I love going to our weekly web talks not so much for the talks themselves (although they are great), but conversations you get to have there. A part of a recent one rendered from memory and shortened for readers pleasure:
Fry: Those delete strings of yours should really be post requests. GA’s pre-fetching might destroy user’s data.
Me: <beeeeep> Google. RFC says should not must.
Fry: Well, since it also says multiple GET requests should yield same result, it really is a must for delete.
Me (not ready to give up): True, but so many form buttons will look like crap.
Fry: Well, you can hide them by removing border, setting background-color to background and fixing font size to 1 em.
Me: Uhm, this might work, but probably doesn’t, because browsers use controls from operating system.
Fry: Well, try it.
I may be stubborn, but I’m not a complete moron.
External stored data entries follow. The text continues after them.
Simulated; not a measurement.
{"formula": "Ba2MgPtO6", "space_group": "Fm-3m", "property": "magnetocrystalline anisotropy and orbital moments", "method": {"name": "r²SCAN with spin–orbit coupling, by second variation with a local stand-in for r²SCAN's exchange–correlation kernel in the spins' response", "program": "dft", "known_error": "On 20 ferromagnetic metals in our tests, given their measured structures and orders, it had the measured easy direction for 15 and the anisotropy constant within a factor of two for 10, but another order can reverse its sign."}, "notes": ["These values belong to the calculated collinear order, which may well not be the real one, and another order would have others.", "The finest k-mesh has 343 points, with 82 empty bands and a smearing of 0.1 eV.", "By its cubic symmetry the crystal has no anisotropy of second order.", "The remaining notes are on the crystal's structure and ground state.", "Without a U, r²SCAN can turn an insulating oxide or halide with moments into a metal.", "The magnetic orders were compared without spin–orbit coupling, which is strong on Pt, and can change which is lowest.", "r²SCAN can give a metal moments that are too large, or that the real one lacks, and can choose the wrong order."], "caution": "The crystal's structure or ground state is in some doubt; see the notes after the results.", "values": {"anisotropy_constant_MJ_per_m3": null}, "structure": {"cell": {"a": 8.09}, "sites": [["Ba", "8c", 0.25, 0.25, 0.25], ["Mg", "4a", 0, 0, 0], ["Pt", "4b", 0.5, 0.5, 0.5], ["O", "24e", 0.2579, 0, 0]], "relaxed_in": "r²SCAN", "starting_structure": "a calculated one from the Alexandria database"}, "ground_state": {"method": "r²SCAN", "program": "dft", "energy_above_hull_meV_per_atom": 0, "magnetic_order": "ferromagnetic"}, "notes_on_the_results": {"notes": ["None of the figures below is given as a value, since it is an oxide or a halide that comes out as a metal, which is often false and then spoils the anisotropy.", "Spin–orbit coupling is added to the collinear state by second variation. In r²SCAN the spin moments within atomic spheres are Pt 0.57, O 0.19 μB. The net spin moment gives μ₀M = 0.18 T.", "Orbital moments within atomic spheres, in second variation, with the spins along a, and positive where parallel to the atom's spin: Ba −0.004; Pt 0.152; O 0.024 μB.", "The remaining notes are on the crystal's structure and ground state.", "By the formula's charges, its Pt has four 5d electrons, and in an octahedron spin–orbit coupling usually leaves such an ion with no moment (J = 0). So the real crystal may well have no moments on Pt, and no order of them. In our tests K₂OsBr₆ and Ba₂YIrO₆ kept their moments even with the coupling, though both are really non-magnetic (Warzanowski et al., doi:10.1103/PhysRevB.108.125120, 2023; and Hammerath et al., arXiv:1707.06027, 2017)."]}, "run_times": {"this_property": ["r²SCAN single point with force-theorem magnetic anisotropy (10 atoms, 7×7×7 k-mesh, spin-polarised): 32 s on 4 vCPUs (Intel Xeon)."]}}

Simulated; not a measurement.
{"formula": "IrZn", "space_group": "P-6m2", "property": "Bader charges", "method": {"name": "r²SCAN, with Bader's analysis of the density", "program": "our DFT code", "known_error": "In our tests on over 100 crystals, our DFT code's and VASP's mean charges of an element differed by 0.01 e in the median, and by about 0.3 e at most, in perchlorates, where our DFT code's match a calculation with all the electrons."}, "notes": ["A Bader charge is not an oxidation state: in a salt it's usually smaller, and in an alloy it also counts how the atoms share the space.", "Our own script averages the atoms' charges, and gives any maximum of the density on a bond between two like atoms of a non-metal or metalloid to those atoms.", "Electrons between the atoms, as in an electride, count as an atom's unless the density has a maximum there.", "The values leave out spin–orbit coupling."], "caution": "The crystal's structure or ground state is in some doubt; see the notes after the results.", "structure": {"cell": {"a": 2.776, "c": 4.146}, "sites": [["Ir", "1a", 0, 0, 0], ["Zn", "1d", "1/3", "2/3", 0.5]], "relaxed_in": "r²SCAN", "starting_structure": "a calculated one from the Materials Project"}, "values": {"mean_charges_e": {"Ir": -0.53, "Zn": 0.53}, "mean_basin_volumes_Å3": {"Ir": 17.0, "Zn": 10.6}}, "ground_state": {"method": "r²SCAN", "program": "our DFT code", "energy_above_hull_meV_per_atom": 20, "magnetic_order": "none"}, "notes_on_the_results": {"notes": ["The remaining notes are on the crystal's structure and ground state.", "The crystal lies 20 meV per atom above another structure of this formula, one from OQMD in space group C2/m.", "Spin–orbit coupling takes the ground state's density of states at the Fermi level from 0.37 to 0.46 per eV per atom."]}, "run_times": {"this_property": ["Our DFT code, r²SCAN single point with Bader charges (2 atoms, 9,216 k-points): 15 s on 4 vCPUs (AMD EPYC)."]}}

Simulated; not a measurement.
{"formula": "Cs3TlZn2Br8", "space_group": "P-3m1", "property": "refractive index and optical absorption", "method": {"name": "r²SCAN+rVV10 by independent particles, moved to HSE06's gap, without excitons, local fields, phonons or spin–orbit coupling", "program": "dft", "known_error": "In our tests on 54 crystals with direct gaps over 1.2 eV, it missed the refractive index measured below the gap by 3% on average, while Abbe numbers were about a quarter too high, and absorption near the edge was often only half the measured."}, "notes": ["The onsets share the error of HSE06's gap. In our tests on ten halides of Tl or Pb, HSE06 without spin–orbit coupling missed the measured gap by 0.3 eV on average, either way.", "In our tests on five halides of Tl or Pb, HSE06's gap with the coupling was 0.4 to 1.0 eV narrower than the measured one.", "The remaining notes are on the crystal's structure and ground state.", "Without spin–orbit coupling, the gap in r²SCAN+rVV10 of a halide of Tl or Pb is typically about 10% too narrow.", "With spin–orbit coupling a gap in r²SCAN+rVV10 is usually too narrow, so it needn't be nearer the real one than the gap without."], "caution": "Some of these results are doubtful; see the notes after them.", "structure": {"cell": {"a": 7.791, "c": 10.099}, "sites": [["Cs", "1a", 0, 0, 0], ["Cs", "2d", "1/3", "2/3", 0.3831], ["Tl", "1b", 0, 0, 0.5], ["Zn", "2d", "1/3", "2/3", 0.8098], ["Br", "2d", "1/3", "2/3", 0.0408], ["Br", "6i", 0.1714, 0.8286, 0.7069]], "relaxed_in": "r²SCAN+rVV10", "starting_structure": "a calculated one from the Alexandria database"}, "values": {"refractive_index_at_long_wavelengths": 1.81, "electronic_permittivity": 3.26, "refractive_index_at_589_nm": 1.86, "refractive_index_at_589_nm_by_polarisation": {"across c": 1.83, "along c": 1.9}, "birefringence_at_long_wavelengths": 0.06, "birefringence_at_589_nm": 0.066, "abbe_number": 23, "onset_of_direct_absorption_at_1_per_μm_eV": 4.58, "onset_above_band_gap_eV": 0.47, "onset_of_direct_absorption_at_10_per_μm_eV": 4.61, "direct_absorption_at_589_nm_per_μm": 0, "efficiency_of_an_ideal_solar_cell_0.5_μm_thick_by_direct_absorption_percent": 0.0}, "ground_state": {"method": "r²SCAN+rVV10", "program": "dft", "energy_above_hull_meV_per_atom": 49, "magnetic_order": "none"}, "notes_on_the_results": {"notes": ["Every transition is moved up by 0.52 eV, which makes the least direct gap 4.58 eV, as in HSE06. The band gap in HSE06 is 4.11 eV, and without phonons nothing is absorbed between the two.", "The transition across r²SCAN+rVV10's least direct gap, at M, is allowed: its Kane energy 2|p|²/m is 1.82 eV, as a mean over polarisations (2.2 across c and 0.97 along c).", "Up to 12 eV, the mean ε₂, smoothed by 0.1 eV, has peaks of 2.6 at 4.8 eV, 3.2 at 5.8 eV, 2.8 at 7.3 eV and 4.4 at 8.0 eV.", "Spin–orbit coupling, which is left out, narrows the least direct gap by 0.25 eV, and may move the onsets by as much."]}, "run_times": {"this_property": ["HSE06 single point with band energies (14 atoms, 18 k-points, bands at 2 k-points): 34 s on 16 vCPUs (Intel Xeon).", "r²SCAN+rVV10 single point with independent-particle optics (14 atoms, 36 k-points, 150 bands, k·p interpolation between the k-points): 80 s on 4 vCPUs (Intel Xeon).", "r²SCAN+rVV10 single point with independent-particle optics (14 atoms, 36 k-points, 1 k-point for the optics, 42 empty bands): 53 s on 4 vCPUs (Intel Xeon).", "Together these used 18 vCPU-minutes."]}}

So I did and here’s the result .
As can be seen, it works beautifully in Firefox (1.0+) and Opera 8 (I share my visitors indifference to earlier versions). It doesn’t work in Safari at all, but since its buttons are not obnoxiously ugly, I can live with that.
However, it has unseemly big padding in Internet Explorer, which is the real deal-breaker for now.
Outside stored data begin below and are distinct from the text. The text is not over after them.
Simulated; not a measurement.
{"formula": "Y2Zn3Al", "space_group": "Fmmm", "property": "Bader charges", "method": {"name": "r²SCAN, with Bader's analysis of the density", "program": "our DFT code", "known_error": "In our tests on over 100 crystals, our DFT code's and VASP's mean charges of an element differed by 0.01 e in the median, and by about 0.3 e at most, in perchlorates, where our DFT code's match a calculation with all the electrons."}, "notes": ["Sites are numbered by element in the order of the structure's list, and are given only where an element's atoms differ by 0.05 e or more.", "A Bader charge is not an oxidation state: in a salt it's usually smaller, and in an alloy it also counts how the atoms share the space.", "Our own script averages the atoms' charges, and gives any maximum of the density on a bond between two like atoms of a non-metal or metalloid to those atoms.", "Electrons between the atoms, as in an electride, count as an atom's unless the density has a maximum there.", "The remaining notes are on the crystal's structure and ground state.", "The crystal lies 8 meV per atom above another structure of this formula, one built by analogy with a form of Ca₂Zn₃Ga, in space group Cm."], "structure": {"cell": {"a": 7.216, "b": 8.852, "c": 15.312}, "sites": [["Y", "8f", 0.25, 0.25, 0.25], ["Y", "8g", 0.2432, 0, 0], ["Zn", "8i", 0, 0, 0.1663], ["Zn", "16m", 0, 0.2497, 0.4173], ["Al", "8i", 0, 0, 0.3344]], "relaxed_in": "r²SCAN", "starting_structure": "a calculated one from the Alexandria database"}, "values": {"mean_charges_e": {"Y": 1.61, "Zn": -1.04, "Al": -0.11}, "charges_of_unlike_sites_e": {"Zn1": -0.99, "Zn2": -1.06}, "mean_basin_volumes_Å3": {"Y": 16.6, "Zn": 22.9, "Al": 20.2}}, "ground_state": {"method": "r²SCAN", "program": "our DFT code", "energy_above_hull_meV_per_atom": 8, "magnetic_order": "none"}, "run_times": {"this_property": ["Our DFT code, r²SCAN single point with Bader charges (12 atoms, 384 k-points): 13 s on 16 vCPUs (AMD EPYC)."]}}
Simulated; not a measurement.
{"formula": "Na2LiSb", "space_group": "P6_3/mmc", "property": "effective masses", "method": {"name": "r²SCAN+rVV10 without spin–orbit coupling or phonons, as the bare bands' conductivity masses, averaged over each edge's carriers at 300 K", "program": "The DFT code and BoltzTraP2 26.3.1", "known_error": "In our tests against HSE06 with spin–orbit coupling, r²SCAN's mean masses were 8% off for the electrons of 12 semiconductors and 13% off for the holes of nine, which were mostly too light."}, "notes": ["A carrier's mass is the harmonic mean over directions.", "The distance to the next band is the least at one k-point, among the states within 0.1 eV of the edge.", "Spin–orbit coupling on its heavy atoms can change the masses markedly.", "Spin–orbit coupling splits a degenerate valence top, and can make the holes' density-of-states mass lighter.", "The remaining notes are on the crystal's structure and ground state.", "The gap in r²SCAN+rVV10 is typically 20 to 30% too narrow, by our tests.", "With spin–orbit coupling a gap in r²SCAN+rVV10 is usually too narrow, so it needn't be nearer the real one than the gap without."], "structure": {"cell": {"a": 4.957, "c": 9.552}, "sites": [["Na", "4f", "1/3", "2/3", 0.5861], ["Li", "2b", 0, 0, 0.25], ["Sb", "2c", "1/3", "2/3", 0.25]], "relaxed_in": "r²SCAN+rVV10", "starting_structure": "a calculated one, made by putting other elements into a structure from the Materials Project or the Crystallography Open Database and relaxing it with the learned potential PET-OMat"}, "values": {"electron_mass_mₑ": 0.2, "electron_masses_by_direction_mₑ": {"in the ab plane": 0.23, "along c": 0.15}, "electron_density_of_states_mass_mₑ": 0.2, "effective_density_of_conduction_states_at_300_K_per_cm3": 2.2e+18, "conduction_bottom_at": "Γ", "distance_to_the_next_conduction_band_eV": 1.89, "hole_mass_mₑ": 0.94, "hole_masses_by_direction_mₑ": {"in the ab plane": 0.64, "along c": 9.8}, "hole_density_of_states_mass_mₑ": 2.7, "effective_density_of_valence_states_at_300_K_per_cm3": 1.1e+20, "valence_top_at": "Γ", "distance_to_the_next_valence_band_eV": 0.0}, "ground_state": {"method": "r²SCAN+rVV10", "program": "dft", "energy_above_hull_meV_per_atom": 0, "magnetic_order": "none"}, "notes_on_the_results": {"notes": ["Two bands meet at the valence top, to within 5 meV."]}, "run_times": {"this_property": ["r²SCAN+rVV10 single point with band energies (8 atoms, 75 k-points, bands at 36 k-points): 8 s on 4 vCPUs (Intel Xeon).", "r²SCAN+rVV10 single point with band energies, 5 runs (8 atoms, 75 k-points): from 5 s to 13 s (both of those: bands at 320 k-points) on 16 vCPUs, summing to 39 s.", "BoltzTraP2, band interpolation and Boltzmann transport (8 atoms, 6 bands, 409 irreducible k-points): 30 s on 4 vCPUs (AMD EPYC).", "Together these used 13 vCPU-minutes."]}}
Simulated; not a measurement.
{"formula": "LaPrCr2O8", "space_group": "I-4m2", "property": "band gap", "method": {"name": "HSE06, without phonons or spin–orbit coupling", "program": "our DFT code", "known_error": "In our tests on 44 magnetic insulators of 3d metals, HSE06 missed the measured gap, mostly an edge of absorption, by 0.7 eV on average, and was usually too wide."}, "notes": ["The least direct gap is taken within one spin.", "Real 4f levels can lie within the gap, and absorb light below it.", "HSE06 can hold up moments and open a false gap in a compound that is really a metal, as many with one d electron or a mixed valence are.", "Coordinates of k are in the reciprocal axes of the conventional cell.", "The remaining notes are on the crystal's structure and ground state.", "Pr is calculated as trivalent, with its 4f electrons held in the core, so their moment and levels are left out. Its PAW file is pslibrary's, regenerated with an added f projector that was set by agreement with VASP.", "Pr's filled 4f level can really lie above the anions' bands, and narrow the gap greatly. Pr₂O₃'s measured optical gap is 3.9 eV (quoted by Boust et al., arXiv:2110.00400), while in our test HSE06 gave 5.3 with Pr's 4f shell frozen.", "r²SCAN+U can choose the wrong magnetic order, or give one to a crystal that really has none."], "values": {"band_gap_eV": 2.21, "gap_type": "between opposite spins", "valence_top_at": "zone-boundary point k = (1, 0, 0)", "conduction_bottom_at": "zone-boundary point k = (1, 0, 0)", "least_direct_gap_eV": 2.22, "least_direct_gap_at": "zone-boundary point k = (1, 0, 0)", "sizes_of_the_largest_moments_within_atomic_spheres_μB": {"Cr": 0.76}}, "structure": {"cell": {"a": 7.406, "c": 6.479}, "sites": [["La", "2a", 0, 0, 0], ["Pr", "2c", 0, 0.5, 0.25], ["Cr", "2b", 0, 0, 0.5], ["Cr", "2d", 0, 0.5, 0.75], ["O", "8i", 0.1759, 0, 0.6681], ["O", "8i", 0.3253, 0, 0.0803]], "relaxed_in": "r²SCAN+U (U = 1 eV on Cr)", "starting_structure": "a calculated one from the Alexandria database"}, "ground_state": {"method": "r²SCAN+U", "program": "our DFT code", "energy_above_hull_meV_per_atom": 2, "band_gap_eV": 0.46, "magnetic_order_without_4f_moments": "ferrimagnetic"}, "notes_on_the_results": {"notes": ["The valence top is in the spin of the positive moments, and the conduction bottom in the other.", "The remaining notes are on the crystal's structure and ground state.", "Its opposed Cr moments are equal, as in an antiferromagnet, and it counts as ferrimagnetic only because no symmetry relates their sites."]}, "run_times": {"this_property": ["Our DFT code, HSE06 single point with band energies (12 atoms, 45 k-points, bands at 4 k-points, spin-polarised): 1.7 min on 16 vCPUs (AMD EPYC)."]}}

I think demo’s style sheet is pretty self explanatory, but here’s what I did by mostly following Fry’s instructions:
- set border to 0
- same for padding and margin
- set background-color of the button to the same value as background of the document
- did the same for color of text
- set the size of button text to 1 em so it’s displayed in right size in every browser
- set cursor to pointer, since it’s not done automatically for buttons
Fry was also correct that bold and italics work and underline doesn’t, but you can simulate later with border-bottom. Except in IE of course, on account of padding.
There’s another shortcoming to consider. If background is an image or a color gradient instead of a solid color, this trick won’t work.
So, any ideas about what to do with IE?